- **EXERCISE OBJECTIVE**
Check each line of the material for the string "machine", and copy the lines that have it.

Segment Start: DATA LISTING

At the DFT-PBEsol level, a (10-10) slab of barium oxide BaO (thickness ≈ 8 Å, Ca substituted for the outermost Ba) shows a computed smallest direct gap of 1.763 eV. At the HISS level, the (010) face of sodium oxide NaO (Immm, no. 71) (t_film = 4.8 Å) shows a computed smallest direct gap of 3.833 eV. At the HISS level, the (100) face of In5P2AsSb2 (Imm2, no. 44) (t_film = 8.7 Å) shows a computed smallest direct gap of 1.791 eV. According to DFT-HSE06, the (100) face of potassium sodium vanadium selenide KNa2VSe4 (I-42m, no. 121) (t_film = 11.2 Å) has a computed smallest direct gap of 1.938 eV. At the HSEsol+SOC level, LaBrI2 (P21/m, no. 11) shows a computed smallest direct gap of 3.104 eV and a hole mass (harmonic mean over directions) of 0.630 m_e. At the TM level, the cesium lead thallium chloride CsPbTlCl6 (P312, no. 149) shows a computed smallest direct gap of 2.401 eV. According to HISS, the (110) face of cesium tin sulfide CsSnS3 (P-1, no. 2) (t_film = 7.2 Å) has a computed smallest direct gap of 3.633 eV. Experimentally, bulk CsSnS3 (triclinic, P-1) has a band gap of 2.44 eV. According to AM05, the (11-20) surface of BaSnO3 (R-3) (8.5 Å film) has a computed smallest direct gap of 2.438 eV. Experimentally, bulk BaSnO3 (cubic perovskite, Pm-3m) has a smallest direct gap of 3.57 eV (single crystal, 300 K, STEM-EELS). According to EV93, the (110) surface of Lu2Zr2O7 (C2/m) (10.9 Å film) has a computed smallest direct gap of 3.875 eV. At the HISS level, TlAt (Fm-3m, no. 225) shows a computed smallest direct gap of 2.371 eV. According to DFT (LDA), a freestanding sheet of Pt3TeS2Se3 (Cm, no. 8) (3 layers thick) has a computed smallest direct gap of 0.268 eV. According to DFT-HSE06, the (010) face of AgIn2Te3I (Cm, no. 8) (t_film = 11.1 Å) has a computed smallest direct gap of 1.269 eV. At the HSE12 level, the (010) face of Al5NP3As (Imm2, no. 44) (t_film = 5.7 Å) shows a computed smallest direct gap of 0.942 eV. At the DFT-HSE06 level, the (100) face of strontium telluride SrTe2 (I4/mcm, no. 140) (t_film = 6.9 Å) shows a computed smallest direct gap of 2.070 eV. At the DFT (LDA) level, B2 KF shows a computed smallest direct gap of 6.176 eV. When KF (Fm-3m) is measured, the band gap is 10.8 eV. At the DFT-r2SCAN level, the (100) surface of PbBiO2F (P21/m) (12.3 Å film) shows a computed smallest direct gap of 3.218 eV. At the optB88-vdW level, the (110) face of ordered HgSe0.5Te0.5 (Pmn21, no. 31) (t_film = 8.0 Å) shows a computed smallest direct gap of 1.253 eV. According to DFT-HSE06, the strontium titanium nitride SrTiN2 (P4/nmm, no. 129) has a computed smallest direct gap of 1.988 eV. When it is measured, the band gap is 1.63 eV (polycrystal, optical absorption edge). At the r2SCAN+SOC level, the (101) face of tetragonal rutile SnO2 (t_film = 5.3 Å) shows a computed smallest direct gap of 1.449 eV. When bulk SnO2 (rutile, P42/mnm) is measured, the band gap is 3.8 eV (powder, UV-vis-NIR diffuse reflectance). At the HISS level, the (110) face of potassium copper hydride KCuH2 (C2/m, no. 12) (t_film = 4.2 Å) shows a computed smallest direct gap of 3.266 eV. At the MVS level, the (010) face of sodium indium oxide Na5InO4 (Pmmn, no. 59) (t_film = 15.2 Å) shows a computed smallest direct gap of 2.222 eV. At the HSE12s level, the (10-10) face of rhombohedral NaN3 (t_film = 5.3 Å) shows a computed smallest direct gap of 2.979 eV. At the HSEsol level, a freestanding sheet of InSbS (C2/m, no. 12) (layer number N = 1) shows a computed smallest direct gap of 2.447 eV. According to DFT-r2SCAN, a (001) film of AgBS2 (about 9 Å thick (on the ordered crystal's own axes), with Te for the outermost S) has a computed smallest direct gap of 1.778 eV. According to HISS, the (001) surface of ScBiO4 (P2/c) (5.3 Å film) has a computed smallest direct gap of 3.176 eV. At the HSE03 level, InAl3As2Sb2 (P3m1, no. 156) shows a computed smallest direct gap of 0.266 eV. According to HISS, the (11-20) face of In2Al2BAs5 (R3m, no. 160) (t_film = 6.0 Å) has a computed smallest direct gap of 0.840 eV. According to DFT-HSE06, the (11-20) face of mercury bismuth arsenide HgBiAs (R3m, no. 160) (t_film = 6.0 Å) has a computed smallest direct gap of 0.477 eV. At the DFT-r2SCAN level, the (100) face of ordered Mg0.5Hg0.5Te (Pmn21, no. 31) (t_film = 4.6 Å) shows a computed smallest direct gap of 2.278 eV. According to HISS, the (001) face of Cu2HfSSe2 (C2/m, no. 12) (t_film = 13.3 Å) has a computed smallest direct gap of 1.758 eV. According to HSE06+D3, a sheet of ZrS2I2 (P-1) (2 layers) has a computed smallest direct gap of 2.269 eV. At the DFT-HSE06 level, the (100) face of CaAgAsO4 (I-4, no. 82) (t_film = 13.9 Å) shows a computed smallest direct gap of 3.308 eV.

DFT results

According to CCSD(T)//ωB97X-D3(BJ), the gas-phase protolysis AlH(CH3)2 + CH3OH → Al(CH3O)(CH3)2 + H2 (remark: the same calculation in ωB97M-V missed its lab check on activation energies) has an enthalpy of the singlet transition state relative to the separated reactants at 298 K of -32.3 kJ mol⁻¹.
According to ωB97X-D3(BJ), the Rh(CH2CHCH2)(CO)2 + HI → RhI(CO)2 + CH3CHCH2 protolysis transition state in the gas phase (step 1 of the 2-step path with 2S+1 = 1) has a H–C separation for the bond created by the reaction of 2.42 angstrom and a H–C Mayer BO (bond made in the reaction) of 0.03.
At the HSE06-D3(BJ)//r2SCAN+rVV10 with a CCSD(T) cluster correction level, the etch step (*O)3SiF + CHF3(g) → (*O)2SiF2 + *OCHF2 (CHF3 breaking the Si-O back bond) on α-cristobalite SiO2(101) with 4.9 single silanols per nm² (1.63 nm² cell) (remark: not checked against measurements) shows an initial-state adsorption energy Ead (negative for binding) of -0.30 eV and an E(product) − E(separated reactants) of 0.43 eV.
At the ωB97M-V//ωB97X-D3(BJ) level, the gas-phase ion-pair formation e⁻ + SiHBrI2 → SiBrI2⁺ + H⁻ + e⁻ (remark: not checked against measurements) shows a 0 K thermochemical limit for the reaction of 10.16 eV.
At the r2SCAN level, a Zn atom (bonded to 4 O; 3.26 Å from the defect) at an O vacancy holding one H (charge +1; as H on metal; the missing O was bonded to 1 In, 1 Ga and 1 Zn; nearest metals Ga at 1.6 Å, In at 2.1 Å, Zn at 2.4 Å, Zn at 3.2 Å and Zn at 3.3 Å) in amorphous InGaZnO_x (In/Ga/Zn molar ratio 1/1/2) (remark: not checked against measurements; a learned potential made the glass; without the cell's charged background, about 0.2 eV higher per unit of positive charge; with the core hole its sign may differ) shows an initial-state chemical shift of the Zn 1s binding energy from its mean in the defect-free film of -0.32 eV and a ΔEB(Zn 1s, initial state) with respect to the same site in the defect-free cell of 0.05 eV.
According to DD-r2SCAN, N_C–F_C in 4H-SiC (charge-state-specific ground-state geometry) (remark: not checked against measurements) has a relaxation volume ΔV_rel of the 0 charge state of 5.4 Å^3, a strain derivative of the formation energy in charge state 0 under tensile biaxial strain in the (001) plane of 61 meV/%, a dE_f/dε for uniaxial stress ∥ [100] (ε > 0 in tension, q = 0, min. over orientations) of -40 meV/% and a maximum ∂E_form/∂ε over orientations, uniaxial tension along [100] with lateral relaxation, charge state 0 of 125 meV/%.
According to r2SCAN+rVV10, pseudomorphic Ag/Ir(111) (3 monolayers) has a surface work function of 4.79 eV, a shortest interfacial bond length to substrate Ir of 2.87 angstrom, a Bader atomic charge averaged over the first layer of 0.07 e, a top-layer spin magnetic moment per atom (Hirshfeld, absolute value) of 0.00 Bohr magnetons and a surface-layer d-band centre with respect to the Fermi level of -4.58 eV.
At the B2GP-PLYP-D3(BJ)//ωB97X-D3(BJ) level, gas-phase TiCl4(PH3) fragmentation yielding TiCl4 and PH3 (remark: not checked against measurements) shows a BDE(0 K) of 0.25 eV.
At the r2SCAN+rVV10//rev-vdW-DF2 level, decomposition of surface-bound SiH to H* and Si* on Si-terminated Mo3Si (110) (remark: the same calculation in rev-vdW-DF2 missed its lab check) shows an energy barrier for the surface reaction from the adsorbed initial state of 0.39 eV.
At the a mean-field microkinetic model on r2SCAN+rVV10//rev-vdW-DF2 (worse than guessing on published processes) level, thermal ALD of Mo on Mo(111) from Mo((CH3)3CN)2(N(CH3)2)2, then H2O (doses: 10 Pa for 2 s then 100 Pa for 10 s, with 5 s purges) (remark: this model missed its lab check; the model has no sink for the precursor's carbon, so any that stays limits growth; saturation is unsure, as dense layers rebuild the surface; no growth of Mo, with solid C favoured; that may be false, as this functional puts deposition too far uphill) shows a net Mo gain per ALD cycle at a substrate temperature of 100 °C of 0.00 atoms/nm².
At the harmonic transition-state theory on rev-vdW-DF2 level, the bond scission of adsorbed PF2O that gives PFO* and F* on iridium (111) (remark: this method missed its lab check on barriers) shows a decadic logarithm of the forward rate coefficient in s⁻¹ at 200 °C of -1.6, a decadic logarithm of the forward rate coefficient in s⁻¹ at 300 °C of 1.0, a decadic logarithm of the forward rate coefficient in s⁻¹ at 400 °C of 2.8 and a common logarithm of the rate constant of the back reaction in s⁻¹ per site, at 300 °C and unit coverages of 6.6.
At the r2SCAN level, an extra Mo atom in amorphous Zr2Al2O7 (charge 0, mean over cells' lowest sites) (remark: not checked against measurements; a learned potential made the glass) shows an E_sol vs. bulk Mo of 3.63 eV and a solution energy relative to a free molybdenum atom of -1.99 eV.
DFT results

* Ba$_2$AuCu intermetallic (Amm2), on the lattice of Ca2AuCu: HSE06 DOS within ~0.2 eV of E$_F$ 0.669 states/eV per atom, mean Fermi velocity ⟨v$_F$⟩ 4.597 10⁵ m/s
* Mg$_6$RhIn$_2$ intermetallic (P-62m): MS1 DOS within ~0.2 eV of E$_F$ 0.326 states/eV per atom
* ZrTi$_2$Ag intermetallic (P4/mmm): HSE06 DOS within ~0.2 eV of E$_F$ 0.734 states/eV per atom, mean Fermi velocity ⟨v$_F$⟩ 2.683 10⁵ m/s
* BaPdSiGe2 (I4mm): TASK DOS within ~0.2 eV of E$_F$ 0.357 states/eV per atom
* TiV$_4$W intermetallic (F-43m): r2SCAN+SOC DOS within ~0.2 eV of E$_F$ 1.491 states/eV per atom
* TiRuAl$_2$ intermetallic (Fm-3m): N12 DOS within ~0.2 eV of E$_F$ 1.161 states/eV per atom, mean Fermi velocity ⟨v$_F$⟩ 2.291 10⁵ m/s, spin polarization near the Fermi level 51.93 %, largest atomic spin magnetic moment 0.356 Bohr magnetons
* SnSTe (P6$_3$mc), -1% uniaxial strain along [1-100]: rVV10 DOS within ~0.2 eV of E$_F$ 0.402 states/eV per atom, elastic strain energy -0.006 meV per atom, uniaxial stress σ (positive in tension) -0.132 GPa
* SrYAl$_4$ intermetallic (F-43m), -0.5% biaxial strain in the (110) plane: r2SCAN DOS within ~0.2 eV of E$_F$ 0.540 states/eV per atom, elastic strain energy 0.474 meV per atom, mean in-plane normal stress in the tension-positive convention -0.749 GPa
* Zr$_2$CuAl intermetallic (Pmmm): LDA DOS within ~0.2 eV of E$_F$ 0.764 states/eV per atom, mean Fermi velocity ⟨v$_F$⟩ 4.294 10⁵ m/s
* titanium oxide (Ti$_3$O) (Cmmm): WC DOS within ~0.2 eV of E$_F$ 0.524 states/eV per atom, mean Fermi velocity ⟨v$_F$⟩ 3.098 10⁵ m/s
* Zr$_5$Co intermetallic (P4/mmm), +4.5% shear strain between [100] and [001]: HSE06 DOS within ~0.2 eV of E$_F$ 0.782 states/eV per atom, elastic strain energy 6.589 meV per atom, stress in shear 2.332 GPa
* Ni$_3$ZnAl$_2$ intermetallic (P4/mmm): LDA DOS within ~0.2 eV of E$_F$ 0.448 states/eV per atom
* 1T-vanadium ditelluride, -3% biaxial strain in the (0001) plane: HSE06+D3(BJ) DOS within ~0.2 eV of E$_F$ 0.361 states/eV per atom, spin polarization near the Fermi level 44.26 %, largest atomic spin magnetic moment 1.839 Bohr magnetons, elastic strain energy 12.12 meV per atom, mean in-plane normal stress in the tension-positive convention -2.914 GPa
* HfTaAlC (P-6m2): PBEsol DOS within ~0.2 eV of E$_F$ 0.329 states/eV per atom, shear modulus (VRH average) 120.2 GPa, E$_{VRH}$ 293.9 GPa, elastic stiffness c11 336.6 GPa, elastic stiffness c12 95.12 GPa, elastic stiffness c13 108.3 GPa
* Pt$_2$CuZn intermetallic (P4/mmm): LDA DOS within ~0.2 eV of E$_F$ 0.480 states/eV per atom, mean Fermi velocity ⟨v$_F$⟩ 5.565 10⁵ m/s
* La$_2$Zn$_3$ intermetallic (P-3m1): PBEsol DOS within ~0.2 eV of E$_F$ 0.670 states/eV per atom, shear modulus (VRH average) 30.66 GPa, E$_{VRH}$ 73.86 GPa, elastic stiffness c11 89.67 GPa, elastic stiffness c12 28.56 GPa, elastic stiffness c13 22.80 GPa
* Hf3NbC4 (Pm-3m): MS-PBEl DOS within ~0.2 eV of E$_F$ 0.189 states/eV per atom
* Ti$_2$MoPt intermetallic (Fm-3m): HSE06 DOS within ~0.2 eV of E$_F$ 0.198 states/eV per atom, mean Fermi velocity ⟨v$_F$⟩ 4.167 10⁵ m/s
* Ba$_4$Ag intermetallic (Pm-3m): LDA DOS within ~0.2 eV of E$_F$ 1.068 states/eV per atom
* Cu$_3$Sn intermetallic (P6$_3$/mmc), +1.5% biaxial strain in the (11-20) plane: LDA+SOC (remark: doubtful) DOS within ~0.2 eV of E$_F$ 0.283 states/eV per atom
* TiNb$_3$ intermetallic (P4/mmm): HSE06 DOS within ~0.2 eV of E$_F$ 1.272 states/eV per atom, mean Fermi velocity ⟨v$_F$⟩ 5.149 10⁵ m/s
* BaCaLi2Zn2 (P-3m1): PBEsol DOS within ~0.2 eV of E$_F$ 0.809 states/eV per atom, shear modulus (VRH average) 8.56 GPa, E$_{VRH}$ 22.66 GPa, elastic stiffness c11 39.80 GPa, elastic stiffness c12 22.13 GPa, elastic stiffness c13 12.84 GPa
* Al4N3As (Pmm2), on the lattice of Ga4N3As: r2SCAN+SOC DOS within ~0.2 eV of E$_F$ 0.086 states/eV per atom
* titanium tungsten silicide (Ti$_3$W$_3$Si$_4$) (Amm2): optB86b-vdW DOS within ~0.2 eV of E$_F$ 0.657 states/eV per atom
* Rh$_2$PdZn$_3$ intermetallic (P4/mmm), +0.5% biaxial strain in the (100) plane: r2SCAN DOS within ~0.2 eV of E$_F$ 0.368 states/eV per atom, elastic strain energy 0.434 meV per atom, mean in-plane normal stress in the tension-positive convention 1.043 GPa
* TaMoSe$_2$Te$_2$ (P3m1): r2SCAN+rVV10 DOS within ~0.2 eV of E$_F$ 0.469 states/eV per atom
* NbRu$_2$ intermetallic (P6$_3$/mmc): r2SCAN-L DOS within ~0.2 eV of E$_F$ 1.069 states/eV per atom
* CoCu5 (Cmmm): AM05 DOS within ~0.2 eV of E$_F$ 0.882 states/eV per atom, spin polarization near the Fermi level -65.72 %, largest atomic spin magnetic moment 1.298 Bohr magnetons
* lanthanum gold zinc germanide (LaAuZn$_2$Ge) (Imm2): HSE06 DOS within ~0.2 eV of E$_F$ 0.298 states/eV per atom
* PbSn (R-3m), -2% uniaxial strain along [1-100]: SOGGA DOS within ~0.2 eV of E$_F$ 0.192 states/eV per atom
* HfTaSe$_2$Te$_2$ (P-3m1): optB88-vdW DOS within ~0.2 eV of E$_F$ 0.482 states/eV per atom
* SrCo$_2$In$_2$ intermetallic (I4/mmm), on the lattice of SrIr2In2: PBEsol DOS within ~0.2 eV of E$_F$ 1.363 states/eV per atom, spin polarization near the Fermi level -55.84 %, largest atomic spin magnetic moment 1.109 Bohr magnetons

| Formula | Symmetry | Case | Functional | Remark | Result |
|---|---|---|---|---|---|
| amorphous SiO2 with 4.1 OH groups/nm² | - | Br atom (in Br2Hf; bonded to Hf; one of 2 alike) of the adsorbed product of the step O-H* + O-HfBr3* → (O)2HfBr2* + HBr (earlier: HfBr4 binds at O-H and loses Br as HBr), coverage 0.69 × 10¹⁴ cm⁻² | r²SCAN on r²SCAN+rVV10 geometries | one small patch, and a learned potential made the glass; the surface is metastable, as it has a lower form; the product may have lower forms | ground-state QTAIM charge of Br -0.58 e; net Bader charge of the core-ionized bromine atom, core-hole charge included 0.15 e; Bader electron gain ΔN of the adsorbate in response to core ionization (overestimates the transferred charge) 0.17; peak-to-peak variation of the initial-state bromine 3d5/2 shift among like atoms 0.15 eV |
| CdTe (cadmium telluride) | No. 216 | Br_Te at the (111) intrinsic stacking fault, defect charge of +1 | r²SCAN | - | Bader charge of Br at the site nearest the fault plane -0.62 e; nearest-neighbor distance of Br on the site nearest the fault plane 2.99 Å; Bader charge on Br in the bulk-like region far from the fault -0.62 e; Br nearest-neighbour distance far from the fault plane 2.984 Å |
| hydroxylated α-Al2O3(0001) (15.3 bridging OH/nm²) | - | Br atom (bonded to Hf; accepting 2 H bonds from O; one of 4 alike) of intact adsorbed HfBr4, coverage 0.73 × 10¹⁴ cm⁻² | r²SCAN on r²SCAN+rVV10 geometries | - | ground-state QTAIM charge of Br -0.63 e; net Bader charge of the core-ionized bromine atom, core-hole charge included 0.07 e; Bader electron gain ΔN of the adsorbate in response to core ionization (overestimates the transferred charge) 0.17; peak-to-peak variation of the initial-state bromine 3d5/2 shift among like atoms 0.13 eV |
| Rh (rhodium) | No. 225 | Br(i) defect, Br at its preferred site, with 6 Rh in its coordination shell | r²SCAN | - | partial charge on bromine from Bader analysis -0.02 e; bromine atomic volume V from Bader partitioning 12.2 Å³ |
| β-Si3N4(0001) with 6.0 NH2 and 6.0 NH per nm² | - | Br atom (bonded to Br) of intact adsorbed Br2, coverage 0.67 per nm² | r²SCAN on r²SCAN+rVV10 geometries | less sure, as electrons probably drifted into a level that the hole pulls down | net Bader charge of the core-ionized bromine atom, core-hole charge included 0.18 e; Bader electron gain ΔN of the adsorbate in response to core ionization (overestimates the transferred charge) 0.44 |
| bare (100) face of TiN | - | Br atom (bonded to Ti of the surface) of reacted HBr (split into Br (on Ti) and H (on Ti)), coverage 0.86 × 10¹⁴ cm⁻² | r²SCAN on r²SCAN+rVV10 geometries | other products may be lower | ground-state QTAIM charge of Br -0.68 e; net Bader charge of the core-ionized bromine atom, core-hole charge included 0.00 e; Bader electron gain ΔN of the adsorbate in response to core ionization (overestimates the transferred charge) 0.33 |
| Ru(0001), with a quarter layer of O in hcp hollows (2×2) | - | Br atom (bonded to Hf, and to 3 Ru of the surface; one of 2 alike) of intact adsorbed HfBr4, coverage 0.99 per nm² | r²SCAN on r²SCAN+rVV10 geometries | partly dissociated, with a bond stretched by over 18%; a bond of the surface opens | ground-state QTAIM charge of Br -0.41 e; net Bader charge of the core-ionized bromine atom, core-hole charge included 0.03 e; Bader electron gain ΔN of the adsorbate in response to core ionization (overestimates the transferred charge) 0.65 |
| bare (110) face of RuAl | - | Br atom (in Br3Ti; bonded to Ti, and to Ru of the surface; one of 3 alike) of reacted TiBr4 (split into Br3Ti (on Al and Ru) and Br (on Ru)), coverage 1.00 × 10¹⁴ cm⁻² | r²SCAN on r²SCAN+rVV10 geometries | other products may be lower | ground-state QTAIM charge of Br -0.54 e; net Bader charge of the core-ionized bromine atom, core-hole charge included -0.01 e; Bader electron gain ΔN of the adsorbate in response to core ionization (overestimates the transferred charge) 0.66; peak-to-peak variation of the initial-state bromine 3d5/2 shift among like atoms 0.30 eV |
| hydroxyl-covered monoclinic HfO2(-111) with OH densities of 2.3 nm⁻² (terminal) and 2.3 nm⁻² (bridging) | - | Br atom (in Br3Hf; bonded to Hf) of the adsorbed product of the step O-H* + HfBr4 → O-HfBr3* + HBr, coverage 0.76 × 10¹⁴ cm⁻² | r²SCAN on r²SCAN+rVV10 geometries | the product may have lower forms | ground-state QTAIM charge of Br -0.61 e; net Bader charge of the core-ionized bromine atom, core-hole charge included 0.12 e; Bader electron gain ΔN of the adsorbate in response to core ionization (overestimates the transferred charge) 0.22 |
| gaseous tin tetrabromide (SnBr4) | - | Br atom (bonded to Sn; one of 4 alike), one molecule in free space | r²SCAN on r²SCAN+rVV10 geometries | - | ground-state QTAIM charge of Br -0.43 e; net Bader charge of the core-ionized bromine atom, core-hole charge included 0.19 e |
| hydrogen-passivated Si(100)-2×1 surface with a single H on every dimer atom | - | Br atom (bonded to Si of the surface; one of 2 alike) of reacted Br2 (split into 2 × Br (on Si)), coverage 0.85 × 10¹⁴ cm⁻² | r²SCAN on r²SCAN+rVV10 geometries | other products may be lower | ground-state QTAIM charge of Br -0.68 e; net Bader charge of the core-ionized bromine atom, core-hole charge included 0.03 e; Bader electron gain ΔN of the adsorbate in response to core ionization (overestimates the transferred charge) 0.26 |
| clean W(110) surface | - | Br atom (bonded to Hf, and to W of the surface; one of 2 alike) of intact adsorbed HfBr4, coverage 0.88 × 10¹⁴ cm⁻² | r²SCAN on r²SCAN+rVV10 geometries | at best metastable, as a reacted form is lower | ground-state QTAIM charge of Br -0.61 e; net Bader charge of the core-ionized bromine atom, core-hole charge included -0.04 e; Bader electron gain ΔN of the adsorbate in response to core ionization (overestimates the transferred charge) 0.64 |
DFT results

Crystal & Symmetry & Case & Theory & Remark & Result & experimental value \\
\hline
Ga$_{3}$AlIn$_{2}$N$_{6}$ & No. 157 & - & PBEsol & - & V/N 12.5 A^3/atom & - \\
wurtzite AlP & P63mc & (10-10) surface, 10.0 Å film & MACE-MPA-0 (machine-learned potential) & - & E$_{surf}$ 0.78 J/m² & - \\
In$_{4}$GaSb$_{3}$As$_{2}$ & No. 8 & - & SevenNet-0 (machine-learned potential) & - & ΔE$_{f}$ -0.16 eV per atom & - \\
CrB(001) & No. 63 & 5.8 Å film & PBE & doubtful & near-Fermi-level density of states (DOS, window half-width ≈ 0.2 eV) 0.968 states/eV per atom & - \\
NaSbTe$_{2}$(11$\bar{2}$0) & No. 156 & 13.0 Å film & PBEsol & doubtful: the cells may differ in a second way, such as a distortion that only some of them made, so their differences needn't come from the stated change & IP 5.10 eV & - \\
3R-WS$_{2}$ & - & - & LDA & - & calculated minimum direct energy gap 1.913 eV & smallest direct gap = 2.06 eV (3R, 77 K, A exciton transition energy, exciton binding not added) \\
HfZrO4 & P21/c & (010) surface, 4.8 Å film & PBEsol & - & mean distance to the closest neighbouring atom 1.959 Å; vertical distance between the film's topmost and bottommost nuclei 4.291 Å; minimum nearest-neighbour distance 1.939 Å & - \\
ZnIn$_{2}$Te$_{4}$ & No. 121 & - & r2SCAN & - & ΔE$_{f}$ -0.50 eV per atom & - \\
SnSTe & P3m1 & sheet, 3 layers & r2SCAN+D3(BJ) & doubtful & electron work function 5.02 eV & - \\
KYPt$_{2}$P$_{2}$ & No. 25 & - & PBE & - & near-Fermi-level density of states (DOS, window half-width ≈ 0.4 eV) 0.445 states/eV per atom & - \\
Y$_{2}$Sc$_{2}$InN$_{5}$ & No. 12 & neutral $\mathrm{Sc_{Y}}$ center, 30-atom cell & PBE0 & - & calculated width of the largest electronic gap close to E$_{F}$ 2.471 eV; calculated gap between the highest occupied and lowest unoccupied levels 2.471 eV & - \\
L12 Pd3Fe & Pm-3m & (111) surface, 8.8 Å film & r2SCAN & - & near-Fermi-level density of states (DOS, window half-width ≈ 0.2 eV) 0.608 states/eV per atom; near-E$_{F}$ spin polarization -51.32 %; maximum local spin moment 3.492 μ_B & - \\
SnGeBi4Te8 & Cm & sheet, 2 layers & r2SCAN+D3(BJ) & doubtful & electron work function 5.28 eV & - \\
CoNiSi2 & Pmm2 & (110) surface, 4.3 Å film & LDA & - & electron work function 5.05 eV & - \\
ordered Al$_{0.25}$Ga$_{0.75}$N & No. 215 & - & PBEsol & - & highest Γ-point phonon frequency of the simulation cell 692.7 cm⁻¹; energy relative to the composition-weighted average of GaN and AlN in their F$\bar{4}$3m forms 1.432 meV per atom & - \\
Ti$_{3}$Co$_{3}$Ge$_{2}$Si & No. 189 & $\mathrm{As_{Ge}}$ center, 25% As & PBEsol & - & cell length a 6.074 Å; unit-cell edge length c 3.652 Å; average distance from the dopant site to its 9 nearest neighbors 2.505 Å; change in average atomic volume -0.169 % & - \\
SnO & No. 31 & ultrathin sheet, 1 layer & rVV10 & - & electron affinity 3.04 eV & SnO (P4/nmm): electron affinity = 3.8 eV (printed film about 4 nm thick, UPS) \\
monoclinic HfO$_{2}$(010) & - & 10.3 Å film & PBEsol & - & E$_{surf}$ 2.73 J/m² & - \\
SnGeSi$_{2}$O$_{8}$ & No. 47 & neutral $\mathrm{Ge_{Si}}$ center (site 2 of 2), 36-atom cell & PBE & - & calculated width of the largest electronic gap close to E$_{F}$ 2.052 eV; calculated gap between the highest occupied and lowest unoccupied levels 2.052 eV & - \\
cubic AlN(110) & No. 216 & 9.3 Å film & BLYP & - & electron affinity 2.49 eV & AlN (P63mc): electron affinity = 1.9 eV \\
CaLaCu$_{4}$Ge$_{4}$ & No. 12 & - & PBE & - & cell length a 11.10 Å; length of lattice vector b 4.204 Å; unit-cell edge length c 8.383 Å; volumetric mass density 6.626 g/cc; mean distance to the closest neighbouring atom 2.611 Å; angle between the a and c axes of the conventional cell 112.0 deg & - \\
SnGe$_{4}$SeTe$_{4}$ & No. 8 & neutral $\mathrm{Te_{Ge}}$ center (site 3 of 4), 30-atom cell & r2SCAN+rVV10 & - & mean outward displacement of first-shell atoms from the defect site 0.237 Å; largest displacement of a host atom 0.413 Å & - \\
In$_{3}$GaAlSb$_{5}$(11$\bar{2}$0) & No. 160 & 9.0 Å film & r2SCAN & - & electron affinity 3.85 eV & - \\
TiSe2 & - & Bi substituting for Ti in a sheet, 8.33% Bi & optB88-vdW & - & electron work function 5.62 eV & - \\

Segment End: DATA LISTING

- **TASK OUTPUT**
wurtzite AlP & P63mc & (10-10) surface, 10.0 Å film & MACE-MPA-0 (machine-learned potential) & - & E$_{surf}$ 0.78 J/m² & - \\
In$_{4}$GaSb$_{3}$As$_{2}$ & No. 8 & - & SevenNet-0 (machine-learned potential) & - & ΔE$_{f}$ -0.16 eV per atom & - \\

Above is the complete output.